To do: All lines before the one containing "Answer: formation energy 1.77 eV", plus that line itself, are to be printed exactly as they appear below.

Records for this exercise:
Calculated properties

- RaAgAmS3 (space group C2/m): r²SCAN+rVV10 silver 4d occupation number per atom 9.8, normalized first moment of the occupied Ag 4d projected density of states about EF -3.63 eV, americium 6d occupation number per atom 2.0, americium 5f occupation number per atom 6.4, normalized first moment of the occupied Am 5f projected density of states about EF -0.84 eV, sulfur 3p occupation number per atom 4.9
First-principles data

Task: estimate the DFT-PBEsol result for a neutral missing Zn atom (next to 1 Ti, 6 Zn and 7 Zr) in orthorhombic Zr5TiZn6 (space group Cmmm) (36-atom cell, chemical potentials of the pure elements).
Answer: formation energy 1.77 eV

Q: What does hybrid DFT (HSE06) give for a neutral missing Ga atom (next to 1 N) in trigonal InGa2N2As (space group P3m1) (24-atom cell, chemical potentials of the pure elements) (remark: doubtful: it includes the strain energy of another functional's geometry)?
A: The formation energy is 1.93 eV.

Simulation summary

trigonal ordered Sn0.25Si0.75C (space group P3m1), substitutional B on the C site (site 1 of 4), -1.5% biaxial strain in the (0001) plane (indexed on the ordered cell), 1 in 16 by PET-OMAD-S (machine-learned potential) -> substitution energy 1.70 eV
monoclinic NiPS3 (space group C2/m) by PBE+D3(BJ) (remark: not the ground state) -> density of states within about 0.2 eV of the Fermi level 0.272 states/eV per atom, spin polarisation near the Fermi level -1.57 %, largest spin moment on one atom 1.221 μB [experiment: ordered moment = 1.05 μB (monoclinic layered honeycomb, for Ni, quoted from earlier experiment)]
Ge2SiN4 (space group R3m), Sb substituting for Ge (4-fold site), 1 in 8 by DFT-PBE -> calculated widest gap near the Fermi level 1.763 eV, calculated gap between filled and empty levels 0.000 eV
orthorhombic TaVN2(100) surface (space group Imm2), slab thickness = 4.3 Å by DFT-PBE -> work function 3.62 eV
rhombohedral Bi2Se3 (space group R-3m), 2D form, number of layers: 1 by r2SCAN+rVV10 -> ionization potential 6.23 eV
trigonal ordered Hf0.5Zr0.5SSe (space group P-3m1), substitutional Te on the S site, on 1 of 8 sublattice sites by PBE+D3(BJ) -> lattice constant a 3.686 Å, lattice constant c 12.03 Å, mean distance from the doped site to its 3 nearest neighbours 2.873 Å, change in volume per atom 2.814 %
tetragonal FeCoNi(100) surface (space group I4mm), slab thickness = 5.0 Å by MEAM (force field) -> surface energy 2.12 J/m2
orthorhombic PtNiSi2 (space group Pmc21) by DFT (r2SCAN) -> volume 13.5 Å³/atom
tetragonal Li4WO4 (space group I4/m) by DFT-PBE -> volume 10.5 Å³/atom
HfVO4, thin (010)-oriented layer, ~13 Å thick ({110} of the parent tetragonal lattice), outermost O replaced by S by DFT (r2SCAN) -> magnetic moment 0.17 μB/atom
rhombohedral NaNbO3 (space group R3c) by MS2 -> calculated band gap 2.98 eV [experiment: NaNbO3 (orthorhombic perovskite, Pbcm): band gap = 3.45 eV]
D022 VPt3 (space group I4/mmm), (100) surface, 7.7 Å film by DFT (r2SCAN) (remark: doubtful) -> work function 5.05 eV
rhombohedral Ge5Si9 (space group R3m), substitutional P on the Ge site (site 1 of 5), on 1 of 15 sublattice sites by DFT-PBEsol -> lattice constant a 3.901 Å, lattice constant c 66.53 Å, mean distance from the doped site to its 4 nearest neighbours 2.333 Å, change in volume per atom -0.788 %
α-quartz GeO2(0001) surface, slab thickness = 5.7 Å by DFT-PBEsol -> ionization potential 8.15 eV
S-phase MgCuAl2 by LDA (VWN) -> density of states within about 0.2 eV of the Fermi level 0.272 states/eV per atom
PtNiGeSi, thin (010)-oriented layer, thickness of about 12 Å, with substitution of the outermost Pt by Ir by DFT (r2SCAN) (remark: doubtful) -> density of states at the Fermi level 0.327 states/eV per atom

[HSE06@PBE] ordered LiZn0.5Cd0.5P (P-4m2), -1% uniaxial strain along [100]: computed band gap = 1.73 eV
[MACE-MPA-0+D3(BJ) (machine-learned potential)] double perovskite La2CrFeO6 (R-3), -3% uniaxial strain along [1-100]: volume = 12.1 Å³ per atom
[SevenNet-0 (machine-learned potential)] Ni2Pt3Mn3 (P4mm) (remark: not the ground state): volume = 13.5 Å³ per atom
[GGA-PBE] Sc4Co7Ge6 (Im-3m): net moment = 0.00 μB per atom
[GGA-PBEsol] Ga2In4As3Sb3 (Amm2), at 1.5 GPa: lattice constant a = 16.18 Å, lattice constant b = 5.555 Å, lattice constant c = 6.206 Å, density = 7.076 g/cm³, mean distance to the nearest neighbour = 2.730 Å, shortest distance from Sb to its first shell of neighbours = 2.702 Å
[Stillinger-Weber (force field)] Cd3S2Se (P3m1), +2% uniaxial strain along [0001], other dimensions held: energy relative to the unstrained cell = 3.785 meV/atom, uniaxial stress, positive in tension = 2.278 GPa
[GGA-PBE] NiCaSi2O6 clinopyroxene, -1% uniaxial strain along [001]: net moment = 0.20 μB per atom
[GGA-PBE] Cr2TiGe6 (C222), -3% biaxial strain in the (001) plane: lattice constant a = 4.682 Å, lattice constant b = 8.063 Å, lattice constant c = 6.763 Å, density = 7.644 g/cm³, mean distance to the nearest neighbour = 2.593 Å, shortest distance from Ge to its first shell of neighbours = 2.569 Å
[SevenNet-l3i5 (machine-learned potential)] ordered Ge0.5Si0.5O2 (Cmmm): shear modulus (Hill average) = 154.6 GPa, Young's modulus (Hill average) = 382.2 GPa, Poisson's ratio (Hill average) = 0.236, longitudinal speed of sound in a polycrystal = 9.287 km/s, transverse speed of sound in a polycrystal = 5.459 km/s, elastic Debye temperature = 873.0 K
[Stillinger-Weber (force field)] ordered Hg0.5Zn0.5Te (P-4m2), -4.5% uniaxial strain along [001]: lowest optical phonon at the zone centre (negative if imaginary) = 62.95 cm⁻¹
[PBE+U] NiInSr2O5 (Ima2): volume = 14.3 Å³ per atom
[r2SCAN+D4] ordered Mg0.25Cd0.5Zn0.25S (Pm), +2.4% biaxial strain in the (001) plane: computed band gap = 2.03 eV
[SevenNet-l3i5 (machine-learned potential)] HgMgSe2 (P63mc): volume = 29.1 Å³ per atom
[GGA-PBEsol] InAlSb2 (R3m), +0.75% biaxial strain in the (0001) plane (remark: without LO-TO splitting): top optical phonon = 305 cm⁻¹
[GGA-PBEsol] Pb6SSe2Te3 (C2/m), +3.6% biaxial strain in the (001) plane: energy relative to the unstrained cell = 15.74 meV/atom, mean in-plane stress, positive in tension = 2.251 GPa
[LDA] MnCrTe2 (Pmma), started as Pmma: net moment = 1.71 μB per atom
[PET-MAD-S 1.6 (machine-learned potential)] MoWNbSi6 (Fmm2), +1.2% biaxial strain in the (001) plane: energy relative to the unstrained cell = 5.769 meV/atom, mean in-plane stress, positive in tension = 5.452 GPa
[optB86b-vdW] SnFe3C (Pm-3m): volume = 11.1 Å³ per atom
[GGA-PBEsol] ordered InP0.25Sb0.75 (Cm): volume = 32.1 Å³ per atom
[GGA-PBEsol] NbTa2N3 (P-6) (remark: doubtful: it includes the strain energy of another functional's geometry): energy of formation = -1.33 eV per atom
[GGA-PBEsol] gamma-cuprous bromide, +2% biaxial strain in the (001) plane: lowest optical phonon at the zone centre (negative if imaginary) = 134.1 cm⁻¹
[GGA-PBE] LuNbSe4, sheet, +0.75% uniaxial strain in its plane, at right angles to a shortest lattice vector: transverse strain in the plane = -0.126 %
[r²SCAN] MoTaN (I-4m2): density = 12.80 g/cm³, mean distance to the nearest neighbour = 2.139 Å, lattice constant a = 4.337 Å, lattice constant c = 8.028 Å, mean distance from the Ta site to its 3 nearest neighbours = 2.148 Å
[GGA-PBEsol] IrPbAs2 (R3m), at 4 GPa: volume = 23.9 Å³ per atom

Exercise result:
Calculated properties

- RaAgAmS3 (space group C2/m): r²SCAN+rVV10 silver 4d occupation number per atom 9.8, normalized first moment of the occupied Ag 4d projected density of states about EF -3.63 eV, americium 6d occupation number per atom 2.0, americium 5f occupation number per atom 6.4, normalized first moment of the occupied Am 5f projected density of states about EF -0.84 eV, sulfur 3p occupation number per atom 4.9
First-principles data

Task: estimate the DFT-PBEsol result for a neutral missing Zn atom (next to 1 Ti, 6 Zn and 7 Zr) in orthorhombic Zr5TiZn6 (space group Cmmm) (36-atom cell, chemical potentials of the pure elements).
Answer: formation energy 1.77 eV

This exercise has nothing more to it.